*WHAT THE EXERCISE ASKS:*
Word for word, set down every line of the entries below from the line with "0.347 states/eV per atom |" to the line with "0.629 states/eV per atom |", including both, and no other line.

*DATA TO PROCESS:*

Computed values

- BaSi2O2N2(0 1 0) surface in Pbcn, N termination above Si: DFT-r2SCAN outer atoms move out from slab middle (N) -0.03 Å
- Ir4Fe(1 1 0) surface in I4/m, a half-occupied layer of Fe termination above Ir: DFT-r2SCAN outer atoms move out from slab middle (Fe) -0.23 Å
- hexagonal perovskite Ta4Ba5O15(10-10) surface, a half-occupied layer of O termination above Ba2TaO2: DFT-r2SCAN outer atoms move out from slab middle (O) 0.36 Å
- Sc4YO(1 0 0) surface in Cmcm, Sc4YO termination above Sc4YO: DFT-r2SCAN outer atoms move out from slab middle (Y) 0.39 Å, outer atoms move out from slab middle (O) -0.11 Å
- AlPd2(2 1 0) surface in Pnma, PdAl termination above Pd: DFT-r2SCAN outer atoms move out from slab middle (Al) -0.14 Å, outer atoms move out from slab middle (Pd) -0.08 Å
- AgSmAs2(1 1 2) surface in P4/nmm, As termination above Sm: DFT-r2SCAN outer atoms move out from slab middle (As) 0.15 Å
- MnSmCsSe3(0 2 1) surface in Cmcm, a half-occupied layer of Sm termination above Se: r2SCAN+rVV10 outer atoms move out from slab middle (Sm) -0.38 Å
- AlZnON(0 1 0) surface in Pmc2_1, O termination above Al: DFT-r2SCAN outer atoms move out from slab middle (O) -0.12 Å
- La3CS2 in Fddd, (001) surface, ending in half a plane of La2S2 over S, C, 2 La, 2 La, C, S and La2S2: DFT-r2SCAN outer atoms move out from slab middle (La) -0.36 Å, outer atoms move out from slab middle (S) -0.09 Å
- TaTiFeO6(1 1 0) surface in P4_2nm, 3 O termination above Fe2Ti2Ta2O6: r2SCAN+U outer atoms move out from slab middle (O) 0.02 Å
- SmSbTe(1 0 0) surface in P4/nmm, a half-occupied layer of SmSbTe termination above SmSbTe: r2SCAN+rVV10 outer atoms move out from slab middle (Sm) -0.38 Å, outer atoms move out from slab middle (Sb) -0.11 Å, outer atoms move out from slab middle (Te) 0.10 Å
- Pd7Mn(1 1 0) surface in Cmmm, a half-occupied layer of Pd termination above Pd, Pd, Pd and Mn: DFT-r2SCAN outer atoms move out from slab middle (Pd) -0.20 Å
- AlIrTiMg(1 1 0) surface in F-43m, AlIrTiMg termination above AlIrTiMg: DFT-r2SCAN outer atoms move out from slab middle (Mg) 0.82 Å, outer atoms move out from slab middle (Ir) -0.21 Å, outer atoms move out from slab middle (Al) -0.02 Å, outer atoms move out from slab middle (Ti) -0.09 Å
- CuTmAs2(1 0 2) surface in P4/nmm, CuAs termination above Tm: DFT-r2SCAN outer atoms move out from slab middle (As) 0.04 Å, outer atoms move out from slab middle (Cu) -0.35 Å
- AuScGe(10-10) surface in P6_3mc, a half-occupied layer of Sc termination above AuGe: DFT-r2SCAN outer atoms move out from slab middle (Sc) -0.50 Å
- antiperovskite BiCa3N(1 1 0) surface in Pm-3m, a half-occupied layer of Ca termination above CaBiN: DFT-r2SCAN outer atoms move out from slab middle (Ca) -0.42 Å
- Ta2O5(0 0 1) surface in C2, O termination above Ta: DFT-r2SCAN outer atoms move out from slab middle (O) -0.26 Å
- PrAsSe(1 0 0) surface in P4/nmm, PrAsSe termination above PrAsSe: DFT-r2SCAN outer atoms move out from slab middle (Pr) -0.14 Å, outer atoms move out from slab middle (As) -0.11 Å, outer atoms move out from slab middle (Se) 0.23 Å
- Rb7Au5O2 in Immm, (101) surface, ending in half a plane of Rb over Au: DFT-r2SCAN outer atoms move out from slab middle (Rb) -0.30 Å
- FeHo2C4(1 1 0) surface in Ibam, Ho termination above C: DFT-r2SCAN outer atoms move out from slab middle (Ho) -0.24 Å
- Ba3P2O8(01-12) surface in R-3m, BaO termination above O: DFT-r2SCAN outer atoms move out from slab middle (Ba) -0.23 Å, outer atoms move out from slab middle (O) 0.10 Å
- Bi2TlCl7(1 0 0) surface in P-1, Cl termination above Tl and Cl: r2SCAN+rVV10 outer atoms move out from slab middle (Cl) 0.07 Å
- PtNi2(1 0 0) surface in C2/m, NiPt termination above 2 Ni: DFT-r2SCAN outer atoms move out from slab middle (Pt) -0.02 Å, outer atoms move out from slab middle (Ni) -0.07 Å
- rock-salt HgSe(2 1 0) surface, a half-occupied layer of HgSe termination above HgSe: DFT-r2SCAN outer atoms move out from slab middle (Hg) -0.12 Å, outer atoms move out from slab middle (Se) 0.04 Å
==
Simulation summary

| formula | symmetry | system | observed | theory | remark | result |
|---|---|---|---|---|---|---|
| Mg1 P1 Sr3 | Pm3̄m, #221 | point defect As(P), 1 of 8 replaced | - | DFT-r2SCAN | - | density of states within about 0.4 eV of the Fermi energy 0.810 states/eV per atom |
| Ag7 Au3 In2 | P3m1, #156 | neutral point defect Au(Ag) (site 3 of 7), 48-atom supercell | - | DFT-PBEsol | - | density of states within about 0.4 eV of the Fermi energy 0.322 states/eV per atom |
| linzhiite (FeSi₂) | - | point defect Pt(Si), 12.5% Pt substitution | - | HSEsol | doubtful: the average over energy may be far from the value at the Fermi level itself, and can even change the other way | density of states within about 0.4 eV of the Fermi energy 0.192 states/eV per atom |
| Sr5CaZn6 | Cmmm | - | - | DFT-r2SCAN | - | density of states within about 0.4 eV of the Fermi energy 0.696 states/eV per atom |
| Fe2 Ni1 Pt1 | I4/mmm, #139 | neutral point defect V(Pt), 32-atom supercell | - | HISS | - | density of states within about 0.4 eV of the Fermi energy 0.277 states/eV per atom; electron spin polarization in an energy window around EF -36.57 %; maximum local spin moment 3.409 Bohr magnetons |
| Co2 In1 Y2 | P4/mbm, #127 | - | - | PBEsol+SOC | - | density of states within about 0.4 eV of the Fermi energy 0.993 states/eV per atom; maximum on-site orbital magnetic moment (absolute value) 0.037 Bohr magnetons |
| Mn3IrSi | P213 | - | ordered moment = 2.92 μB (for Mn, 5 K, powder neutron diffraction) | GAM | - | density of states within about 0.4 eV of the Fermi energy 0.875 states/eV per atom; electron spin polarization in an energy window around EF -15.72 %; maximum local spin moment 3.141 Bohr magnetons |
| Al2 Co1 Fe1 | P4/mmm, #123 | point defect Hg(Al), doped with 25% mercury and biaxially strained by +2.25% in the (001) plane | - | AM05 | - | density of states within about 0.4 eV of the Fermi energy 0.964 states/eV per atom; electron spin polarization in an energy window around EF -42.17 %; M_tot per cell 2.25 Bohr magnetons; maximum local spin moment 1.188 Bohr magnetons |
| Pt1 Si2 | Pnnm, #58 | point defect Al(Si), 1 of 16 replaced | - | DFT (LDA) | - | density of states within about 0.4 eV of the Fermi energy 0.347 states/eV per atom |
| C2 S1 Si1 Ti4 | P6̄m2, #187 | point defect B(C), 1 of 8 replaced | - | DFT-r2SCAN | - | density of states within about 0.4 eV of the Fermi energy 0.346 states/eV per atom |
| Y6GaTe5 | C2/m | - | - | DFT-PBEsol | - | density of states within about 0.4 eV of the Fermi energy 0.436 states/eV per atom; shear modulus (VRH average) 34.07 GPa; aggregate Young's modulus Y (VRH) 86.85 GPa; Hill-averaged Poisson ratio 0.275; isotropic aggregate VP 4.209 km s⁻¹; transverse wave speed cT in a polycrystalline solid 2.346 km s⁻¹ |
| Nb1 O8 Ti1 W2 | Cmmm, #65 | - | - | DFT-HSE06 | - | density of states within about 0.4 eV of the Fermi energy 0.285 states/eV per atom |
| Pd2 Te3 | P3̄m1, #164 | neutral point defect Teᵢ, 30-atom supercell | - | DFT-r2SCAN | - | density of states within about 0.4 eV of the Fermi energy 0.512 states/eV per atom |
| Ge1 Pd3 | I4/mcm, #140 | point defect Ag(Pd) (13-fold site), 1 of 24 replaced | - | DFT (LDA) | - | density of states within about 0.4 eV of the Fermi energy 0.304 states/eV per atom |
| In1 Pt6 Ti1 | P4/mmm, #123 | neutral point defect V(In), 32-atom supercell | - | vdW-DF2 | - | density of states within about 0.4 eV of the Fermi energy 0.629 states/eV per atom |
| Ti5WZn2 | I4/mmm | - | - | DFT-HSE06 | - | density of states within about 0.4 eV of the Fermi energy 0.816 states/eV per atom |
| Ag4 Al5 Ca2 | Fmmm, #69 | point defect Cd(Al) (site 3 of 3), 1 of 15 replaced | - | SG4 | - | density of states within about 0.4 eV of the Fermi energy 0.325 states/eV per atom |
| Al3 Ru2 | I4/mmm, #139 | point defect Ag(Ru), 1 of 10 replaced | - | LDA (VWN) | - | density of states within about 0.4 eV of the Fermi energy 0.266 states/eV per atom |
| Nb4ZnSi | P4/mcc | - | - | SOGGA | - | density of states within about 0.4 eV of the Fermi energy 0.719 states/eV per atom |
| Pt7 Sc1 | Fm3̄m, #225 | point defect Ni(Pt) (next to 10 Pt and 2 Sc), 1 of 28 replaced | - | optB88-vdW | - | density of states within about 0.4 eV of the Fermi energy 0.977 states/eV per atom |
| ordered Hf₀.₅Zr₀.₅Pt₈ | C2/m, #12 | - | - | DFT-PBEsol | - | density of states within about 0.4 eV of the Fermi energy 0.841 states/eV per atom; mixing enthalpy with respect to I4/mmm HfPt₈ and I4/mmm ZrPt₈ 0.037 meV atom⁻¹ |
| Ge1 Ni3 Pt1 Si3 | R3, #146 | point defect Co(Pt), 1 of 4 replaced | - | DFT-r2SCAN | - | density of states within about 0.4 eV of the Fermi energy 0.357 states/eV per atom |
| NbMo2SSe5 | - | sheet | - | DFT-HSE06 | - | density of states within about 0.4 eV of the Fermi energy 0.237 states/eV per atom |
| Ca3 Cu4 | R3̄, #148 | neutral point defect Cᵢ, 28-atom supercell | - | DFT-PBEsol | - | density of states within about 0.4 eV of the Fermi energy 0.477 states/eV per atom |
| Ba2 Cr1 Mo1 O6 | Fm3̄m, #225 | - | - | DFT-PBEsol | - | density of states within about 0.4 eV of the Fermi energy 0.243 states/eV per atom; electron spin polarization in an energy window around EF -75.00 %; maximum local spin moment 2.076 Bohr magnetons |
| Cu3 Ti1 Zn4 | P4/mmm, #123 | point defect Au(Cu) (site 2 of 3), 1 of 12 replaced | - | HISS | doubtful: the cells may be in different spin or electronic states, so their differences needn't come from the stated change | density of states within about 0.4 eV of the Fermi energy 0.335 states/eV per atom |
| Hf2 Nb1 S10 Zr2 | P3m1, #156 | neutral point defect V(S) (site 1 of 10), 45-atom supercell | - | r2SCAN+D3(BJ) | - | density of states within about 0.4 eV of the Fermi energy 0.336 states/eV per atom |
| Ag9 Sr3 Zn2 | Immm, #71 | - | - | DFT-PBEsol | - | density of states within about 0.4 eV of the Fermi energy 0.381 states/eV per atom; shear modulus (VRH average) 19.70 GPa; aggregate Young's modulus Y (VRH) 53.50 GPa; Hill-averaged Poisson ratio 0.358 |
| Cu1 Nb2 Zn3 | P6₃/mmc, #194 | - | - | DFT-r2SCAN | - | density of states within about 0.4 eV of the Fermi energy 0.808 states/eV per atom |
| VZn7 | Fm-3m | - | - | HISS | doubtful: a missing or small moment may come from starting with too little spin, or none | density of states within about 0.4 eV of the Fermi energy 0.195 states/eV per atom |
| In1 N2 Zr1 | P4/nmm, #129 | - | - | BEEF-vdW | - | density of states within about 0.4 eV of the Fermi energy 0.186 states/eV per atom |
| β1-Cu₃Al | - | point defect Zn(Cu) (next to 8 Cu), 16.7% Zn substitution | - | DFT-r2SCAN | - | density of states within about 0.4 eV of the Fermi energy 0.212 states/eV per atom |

*TASK ANSWER:*
| Pt1 Si2 | Pnnm, #58 | point defect Al(Si), 1 of 16 replaced | - | DFT (LDA) | - | density of states within about 0.4 eV of the Fermi energy 0.347 states/eV per atom |
| C2 S1 Si1 Ti4 | P6̄m2, #187 | point defect B(C), 1 of 8 replaced | - | DFT-r2SCAN | - | density of states within about 0.4 eV of the Fermi energy 0.346 states/eV per atom |
| Y6GaTe5 | C2/m | - | - | DFT-PBEsol | - | density of states within about 0.4 eV of the Fermi energy 0.436 states/eV per atom; shear modulus (VRH average) 34.07 GPa; aggregate Young's modulus Y (VRH) 86.85 GPa; Hill-averaged Poisson ratio 0.275; isotropic aggregate VP 4.209 km s⁻¹; transverse wave speed cT in a polycrystalline solid 2.346 km s⁻¹ |
| Nb1 O8 Ti1 W2 | Cmmm, #65 | - | - | DFT-HSE06 | - | density of states within about 0.4 eV of the Fermi energy 0.285 states/eV per atom |
| Pd2 Te3 | P3̄m1, #164 | neutral point defect Teᵢ, 30-atom supercell | - | DFT-r2SCAN | - | density of states within about 0.4 eV of the Fermi energy 0.512 states/eV per atom |
| Ge1 Pd3 | I4/mcm, #140 | point defect Ag(Pd) (13-fold site), 1 of 24 replaced | - | DFT (LDA) | - | density of states within about 0.4 eV of the Fermi energy 0.304 states/eV per atom |
| In1 Pt6 Ti1 | P4/mmm, #123 | neutral point defect V(In), 32-atom supercell | - | vdW-DF2 | - | density of states within about 0.4 eV of the Fermi energy 0.629 states/eV per atom |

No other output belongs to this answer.